This April, Rwandans mark 20 years since the genocide in 1994. In just three months, approximately 800,000 people, mostly ethnic Tutsi and moderate Hutus, were butchered in horrific massacres in a genocide while the world watched.

Hundreds of thousands of women were systematically raped, over 300,000 people survived the mayhem and some 650,000 were internally displaced. An estimated 2 million refugees fled to the Democratic Republic of Congo (DRC).

How has Rwanda fared in these two decades since the genocide? And what does the future hold for this nation of 11 million people?

According to President Paul Kagame, whose Rwandan Patriotic Army (RPA) took Kigali on July 4, 1994 and ended the genocide, Rwanda has achieved ‘unprecedented progress’. Unprecedented (or an equivalent superlative), it turns out, is the preferred appellation in government circles when describing the socio-economic and political progress, peace and stability that have been achieved so far.

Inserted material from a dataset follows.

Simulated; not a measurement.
{"formula": "NaPb2IO6", "space_group": "Fm-3m", "property": "relaxed structure and formation energy", "method": {"name": "r²SCAN", "program": "dft", "known_error": "On oxides and halides in our tests, it missed measured formation enthalpies by 0.07 eV per atom and volumes by 1% on average. Its competing phases and elements may have used one too. Put on one zero, their energies agreed within 0.13 meV per atom in nine of ten, but about one magnetic run in fifty ended in another state."}, "notes": ["A learned potential took the relaxation's first steps, and DFT finished it. No distortion of lower symmetry was looked for, except any that an order of spins or orbitals brings, so the crystal may be unstable against one.", "The values with spin–orbit coupling rest on a further run, with no atom moved. All the others leave it out. In our tests on four compounds of Pb, formation energies lay 0.12 eV per atom below measured enthalpies on average without the coupling, and 0.03 below with it.", "The hull is built from a list of measured and predicted phases of these elements, in the same method. Most of those were relaxed by a learned potential and then loosely by DFT, which in a few left the potential's cell as it was.", "Without spin–orbit coupling, which lowers free atoms of Tl, Pb, Bi and Po, the cohesive energy is too high.", "The formation energy is relative to bcc Na, fcc Pb, solid I₂ and O₂ molecules.", "A real form can lie above another if it is made at high pressure or temperature. DFT can also misrank two forms, as r²SCAN puts rutile above anatase, and hcp Co above bcc.", "The gap in r²SCAN is typically 20 to 30% too narrow, by our tests.", "With spin–orbit coupling a gap in r²SCAN is usually too narrow, so it needn't be nearer the real one than the gap without."], "values": {"formation_energy_eV_per_atom": -1.037, "energy_above_hull_meV_per_atom": 31, "cohesive_energy_eV_per_atom": 3.54, "band_gap_eV": 3.43, "gap_is_direct": true, "least_direct_gap_eV": 3.43, "density_g_per_cm3": 8.06, "volume_Å3_per_atom": 13.61, "magnetic_order": "none", "formation_energy_with_spin_orbit_eV_per_atom": -0.956, "band_gap_with_spin_orbit_eV": 3.03, "least_direct_gap_with_spin_orbit_eV": 3.03, "dimensions_of_bonding": 3, "is_polar": false, "nearest_neighbours_Å": {"I–O": 1.87, "Na–O": 2.21, "Pb–O": 2.89}, "neighbours": {"Na": "6 O at 2.21 Å [NaO₆ octahedron]", "Pb": "12 O at 2.89 Å [PbO₁₂ cuboctahedron]", "I": "6 O at 1.87 Å [IO₆ octahedron]", "O": "1 I at 1.87 Å, 1 Na at 2.21 Å and 4 Pb at 2.89 Å"}, "shortest_distances_of_other_pairs_Å": {"Na–Pb": 3.54}, "lowest_mixture_of_other_formulas": [{"formula": "NaIO3", "space_group": "Pnma", "share_of_atoms": 0.5, "formation_energy_eV_per_atom": -0.956, "structure_is_from": "the Materials Project"}, {"formula": "Pb3O4", "space_group": "P4_2/mbc", "share_of_atoms": 0.35, "formation_energy_eV_per_atom": -1.166, "structure_is_from": "the Materials Project"}, {"formula": "PbO2", "space_group": "P4_2/mnm", "share_of_atoms": 0.15, "formation_energy_eV_per_atom": -0.964, "structure_is_from": "the Materials Project"}], "energy_above_that_mixture_meV_per_atom": -6}, "structure": {"cell": {"a": 8.165}, "sites": [["Na", "4a", 0, 0, 0], ["Pb", "8c", 0.25, 0.25, 0.25], ["I", "4b", 0.5, 0.5, 0.5], ["O", "24e", 0.2707, 0, 0]], "relaxed_in": "r²SCAN", "before_relaxation": {"source": "a calculated one from the Materials Project", "space_group": "Fm-3m", "cell": {"a": 8.285}, "sites": [["Na", "4a", 0, 0, 0], ["Pb", "8c", 0.25, 0.25, 0.25], ["I", "4b", 0.5, 0.5, 0.5], ["O", "24e", 0.2711, 0, 0]]}}, "notes_on_the_results": {"notes": ["Through its 6 O, Na shares faces with 8 Pb, and corners with 6 I. Through its 12 O, Pb shares faces with 4 Na, 6 Pb and 4 I, and corners with 12 Pb. Through its 6 O, I shares faces with 8 Pb, and corners with 6 Na.", "The crystal lies 31 meV per atom above another structure of this formula, one from the Materials Project in space group P2_1/c. That structure has a formation energy of −1.068 eV per atom and 14.1 Å³ per atom, and is listed with 20 atoms in its primitive cell. On its own mesh of k-points, that structure's gap is 3.5 eV in r²SCAN. The Materials Project or the COD lists a sample in that space group.", "The relaxed crystal is itself among the listed phases, one from the Materials Project, and the Materials Project or the COD lists a sample in its space group.", "No moments survive from a start with parallel spins.", "The band gap is direct, at X."]}, "run_times": {"relaxation_and_ground_state": ["r²SCAN single point, 3 runs (10 atoms): from 5 s (4×4×4 k-mesh) to 8 s (4×4×4 k-mesh, spin-polarised) on 4 vCPUs (AMD EPYC), summing to 20 s.", "r²SCAN relaxation (10 atoms, 4×4×4 k-mesh, 5 steps): 7 s on 4 vCPUs (AMD EPYC).", "r²SCAN single point with band energies, 2 runs (10 atoms, 4×4×4 k-mesh): 5 s (bands at 10 k-points) and 8 s (bands at 33 k-points) on 4 vCPUs (AMD EPYC).", "r²SCAN+SOC single point with band energies (10 atoms, 4×4×4 k-mesh, bands at 6 k-points): 11 s on 4 vCPUs (AMD EPYC).", "r²SCAN+SOC single point with band energies (10 atoms, 4×4×4 k-mesh, with a search for the band edges over many further k-points): 7 s on 16 vCPUs (AMD EPYC).", "Together these used 5.3 vCPU-minutes."]}}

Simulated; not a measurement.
{"formula": "Cu2CdGeTe2S2", "space_group": "C2", "property": "point defect", "of": {"defect": "Er on Cd's site"}, "method": {"name": "HSE06 supercell at one k-point, with the atoms held where r²SCAN left them after a search in PBEsol, and corrected for its size, with the 4f electrons of Er held in the core, as many as Er³⁺ has", "program": "VASP 6.6.1, with our DFT code for the band gap and the permittivities, and pydefect 0.10.1 for the correction", "known_error": "This sort of defect wasn't checked systematically, but donors' levels deeper than 0.1 eV were 0.3 eV from measured ones on average, and anion vacancies' 0.5 eV; any level at which the 4f shell of Er gains or loses an electron is missing, and so is any charge that needs one."}, "notes": ["This Er has its usual valence at a charge of +1, so at −1 the last electrons may be trapped on the host's atoms beside it. Only the nearest neighbours are listed, so longer bonds may be left out.", "The remaining notes are on the crystal's structure and ground state.", "r²SCAN puts Cu's and Ag's filled d levels too high, so such a compound's gap is typically 0.6 to 1.1 eV too narrow, and can close."], "caution": "Some of these results are doubtful; see the notes after them.", "structure": {"cell": {"a": 12.505, "b": 5.831, "c": 5.839, "beta": 116.08}, "sites": [["Cu", "4c", 0.2502, 0, 0.3031], ["Cd", "2a", 0, 0.479, 0], ["Ge", "2b", 0, 0.0397, 0.5], ["Te", "4c", 0.142, 0.7794, 0.8721], ["S", "4c", 0.1306, 0.2427, 0.3984]], "relaxed_in": "r²SCAN", "starting_structure": "a calculated one from the Open Quantum Materials Database"}, "values": {"host_band_gap_eV": 1.04, "stable_charges": null, "transition_levels": [{"charges": "+1/-1", "above_valence_band_eV": null, "below_conduction_band_eV": null}]}, "ground_state": {"method": "r²SCAN", "program": "our DFT code", "energy_above_hull_meV_per_atom": 41, "magnetic_order": "none"}, "notes_on_the_results": {"notes": ["Charges from +1 to −1 were calculated, in a supercell of 48 atoms whose images lie 10.8 Å apart. There, at one mean-value k-point, away from Γ, VASP relaxed twelve defect structures with PBEsol, and then, with r²SCAN, the best at each charge that the defect held. A relaxation stops, often at its first step in the second functional, once it is predicted to gain under 4 meV more in the first or 8 meV in the second, and that gain is counted. One that runs out of steps may have up to 50 meV left. The size correction (after Kumagai and Oba) uses a static permittivity of 12.1 to 13.6 by axis, from our DFT code's perturbation theory with r²SCAN. That functional gives this crystal a direct gap of only 0.41 eV, so the permittivity is a rough one, from a coarse k-mesh that avoids the points of high symmetry.", "VASP then ran HSE06 on three of the defect's structures and on the perfect cell, with the atoms held. Those are the states that were stable in r²SCAN or might become so, and the hybrid hasn't tested any other charge. The valence-band top is the perfect cell's highest level, moved by r²SCAN's step from its k-point to the true top, and the gap of 1.0 eV is HSE06's by our DFT code. These values leave out spin–orbit coupling, which narrows the ground state's gap by 0.05 eV.", "As the Fermi level rises through the gap, the defect's charge seems to go from +1 to −1. (+1/−1) isn't settled: at a charge of 0, not every starting structure settled in the search for a distortion that traps its electron. Whatever that state's energy, the charges +1 and −1 cross 1.02 eV above the valence-band top and 0.03 eV below the conduction-band bottom, so the donor level is at least that deep. The charge of −1 may not be stable at all, since the state at a charge of 0 may lie lower.", "Counting from the valence-band top, the study from r²SCAN's energies, in the same gap, has (+1/−1) at 0.95 eV.", "At a charge of +1, it has 2 S at 2.57 to 2.63 Å and 2 Te at 2.94 to 3.25 Å, where Cd had 2 S at 2.58 Å and 2 Te at 2.82 Å, and lies 0.9 Å off the site. At a charge of −1, it has 2 S at 2.47 to 2.66 Å, 1 Ge at 2.90 Å and 2 Te at 3.01 to 3.17 Å, where Cd had 2 S at 2.58 Å and 2 Te at 2.82 Å, and lies 0.8 Å off the site, and one S atom has moved 0.7 Å off its site.", "The 4f electrons of Er are held in the core, so any band edge, level or trapping that they would bring is left out. Not every starting structure settled in the search for a distortion that traps an electron at a charge of +1, so a lower state at a charge of 0 may have been missed.", "These further numbers aren't settled. By HSE06's own states, at +1, 0 and −1, (+1/0) lies 0.18 eV inside the conduction band."]}, "run_times": {"this_property": ["Our DFT code, r²SCAN single point (8 atoms, 48 k-points): 9 s on 4 vCPUs (AMD EPYC).", "Our DFT code, HSE06 single point with band energies (8 atoms, 75 k-points, bands at 1 k-point): 76 s on 16 vCPUs (AMD EPYC).", "Our DFT code, r²SCAN single point with band energies (8 atoms, 5×5×5 k-mesh, bands at 4 k-points): 16 s on 4 vCPUs (AMD EPYC).", "Our DFT code, r²SCAN DFPT permittivity and Born charges with their ground state (8 atoms, 48 k-points): 2.9 min on 16 vCPUs (AMD EPYC).", "Our DFT code, r²SCAN DFPT Γ-point phonons with their ground state (8 atoms, 48 k-points): 14 min on 16 vCPUs (AMD EPYC).", "pydefect, finite-size charge corrections, 12 runs: 2 to 3 s each on 4 vCPUs (AMD EPYC), summing to 29 s.", "Its runs, timed or not, include those on the perfect crystal, and the semilocal search for the defect's structures."]}}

‘Today, the Rwandan government is internationally recognized for its achievements in gender equality, reconstruction and reconciliation, universal primary education, access to healthcare and a continuous commitment to culturally based initiatives that deliver results for every Rwandan and the use of technology to improve the lives of every Rwandan,’ the president says.

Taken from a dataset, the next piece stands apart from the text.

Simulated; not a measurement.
{"formula": "Ag4CdGe2S7", "space_group": "Cc", "property": "orbital make-up of the electronic states", "method": {"name": "r²SCAN, with Löwdin's projections of the states", "program": "our DFT code", "known_error": "In our tests on 61 crystals, our DFT code and VASP agreed within 0.05 eV on a centre and 1 point on a share nine times in ten, but another choice of orbitals often changes a share by 10 to 60% of itself, and typically moves a centre by 0.1 eV, or by 0.3 for an early metal's d and 0.7 for a metal's p."}, "notes": ["Our DFT code projects the states on free atoms' orbitals, made orthogonal by Löwdin's method, and our own script averages over energy, so counts and shares are approximate.", "A shell's centre is the mean energy of the middle 80% of its filled states, over all its element's atoms, and its marks are the means around their 10% and 90% points. Its count includes its share of the bonds, so a formally empty shell has one too.", "In our tests against measurement (in arXiv:1505.05245 and arXiv:2007.11150), r²SCAN put the d states of Zn and Cd 1.6 to 3.2 eV too high.", "Energies are from the valence-band top, and states are counted down to −12 eV, or −17 for Cd 4d, Ge 4s, Ge 4p and S 3p. A shell may have gaps between its marks, so its centre is a mean and needn't be a level. Weight in a distant band can pull a mark far out, and the centre too.", "The shares of the highest filled and the lowest empty state are means over any states that are degenerate with them. Those within 0.3 eV can differ, since a flatter band nearby can outweigh that state.", "The remaining notes are on the crystal's structure and ground state.", "r²SCAN puts Cu's and Ag's filled d levels too high, so such a compound's gap is typically 0.6 to 1.1 eV too narrow, and can close."], "caution": "Some of these results are doubtful; see the notes after them.", "values": {"filled_shells": {"Ag 4d": {"electrons_per_atom": 9.8, "centre_eV": -2.95, "lower_mark_eV": -4.3, "upper_mark_eV": -1.2}, "Cd 4d": {"electrons_per_atom": 10.0, "centre_eV": -8.39, "lower_mark_eV": -8.7, "upper_mark_eV": -7.8}, "Ge 4s": {"electrons_per_atom": 1.2, "centre_eV": -10.49, "lower_mark_eV": -14.8, "upper_mark_eV": -6.4}, "Ge 4p": {"electrons_per_atom": 2.2, "centre_eV": null, "lower_mark_eV": null, "upper_mark_eV": -2.2}, "S 3p": {"electrons_per_atom": 4.8, "centre_eV": -3.08, "lower_mark_eV": -5.8, "upper_mark_eV": -0.6}}, "shares_within_0.3_eV_of_the_valence_band_top_percent": {"S 3p": 64, "Ag 4d": 31, "Ge 4p": 1, "the rest": 3}, "shares_within_0.3_eV_of_the_conduction_band_bottom_percent": {"S 3p": 22, "Ge 4s": 16, "Ag 4d": 2, "Ge 4p": 1, "the rest": 58}, "shares_of_the_highest_filled_state_percent": {"S 3p": 67, "Ag 4d": 30, "the rest": 3}, "shares_of_the_lowest_empty_state_percent": {"Ge 4s": 16, "S 3p": 14, "Ge 4p": 1, "Ag 4d": 1, "the rest": 67}}, "structure": {"cell": {"a": 17.572, "b": 6.835, "c": 10.584, "beta": 93.32}, "sites": [["Ag", "4a", 0, 0.118, 0], ["Ag", "4a", 0.0673, 0.2994, 0.3559], ["Ag", "4a", 0.2172, 0.3154, 0.075], ["Ag", "4a", 0.2752, 0.1696, 0.4548], ["Cd", "4a", 0.4269, 0.1694, 0.1663], ["Ge", "4a", 0.1375, 0.1798, 0.7113], ["Ge", "4a", 0.3484, 0.3284, 0.7854], ["S", "4a", 0.0455, 0.3249, 0.8144], ["S", "4a", 0.1092, 0.1254, 0.1665], ["S", "4a", 0.1634, 0.3412, 0.5412], ["S", "4a", 0.2438, 0.1728, 0.8575], ["S", "4a", 0.3178, 0.3588, 0.2559], ["S", "4a", 0.3892, 0.1855, 0.6134], ["S", "4a", 0.4391, 0.2927, 0.9386]], "relaxed_in": "r²SCAN", "starting_structure": "a calculated one from the Materials Project"}, "ground_state": {"method": "r²SCAN", "program": "our DFT code", "energy_above_hull_meV_per_atom": 2, "magnetic_order": "none"}, "notes_on_the_results": {"notes": ["Part of Ge 4p lies far down, among the s bands, which pull its lower mark down to −13.2 eV, and can pull its centre too, which comes out at −6.76 eV, so neither is given as a value.", "The rest of the states lies in shells that aren't named, such as most elements' outer s, or in no orbital, as between the atoms. At the conduction-band bottom it is so large that the named shells are a poor description. Most metals' empty p shells aren't projected on, so their neighbours' counts and shares take in part of that weight."]}, "run_times": {"this_property": ["Our DFT code, r²SCAN single point with density of states (28 atoms, 48 k-points, 486-point k-mesh for the density of states): 4.2 min on 16 vCPUs (AMD EPYC)."]}}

Many people commend the series of measures taken by the government to transform the killing fields of 1994 into a stable and secure nation. Beyond pursuing the principal architects of the genocide through the special UN-mandated court in Arusha, Tanzania, and through local courts, Rwanda employed the traditional Gacaca court system to promote restorative rather than punitive justice for both genocide survivors and perpetrators.

Property was restored to families of genocide perpetrators, despite pressure on the government to redistribute that property to the survivors.

Some 40,000 prisoners who committed genocide were released due to old age on compassionate grounds. Laws were put in place to forbid revenge killings.

But while the government touts these and other achievements, critics say the genocide changed Rwanda for the worse. The country, they claim, is far less free now than it was prior to 1994. The ruling RPF has exploited the tragedy to exercise absolute control over all organs of the state through repressive laws, intimidation, administrative practices and the use of the security services to frustrate the exercise of the civil and political rights of citizens.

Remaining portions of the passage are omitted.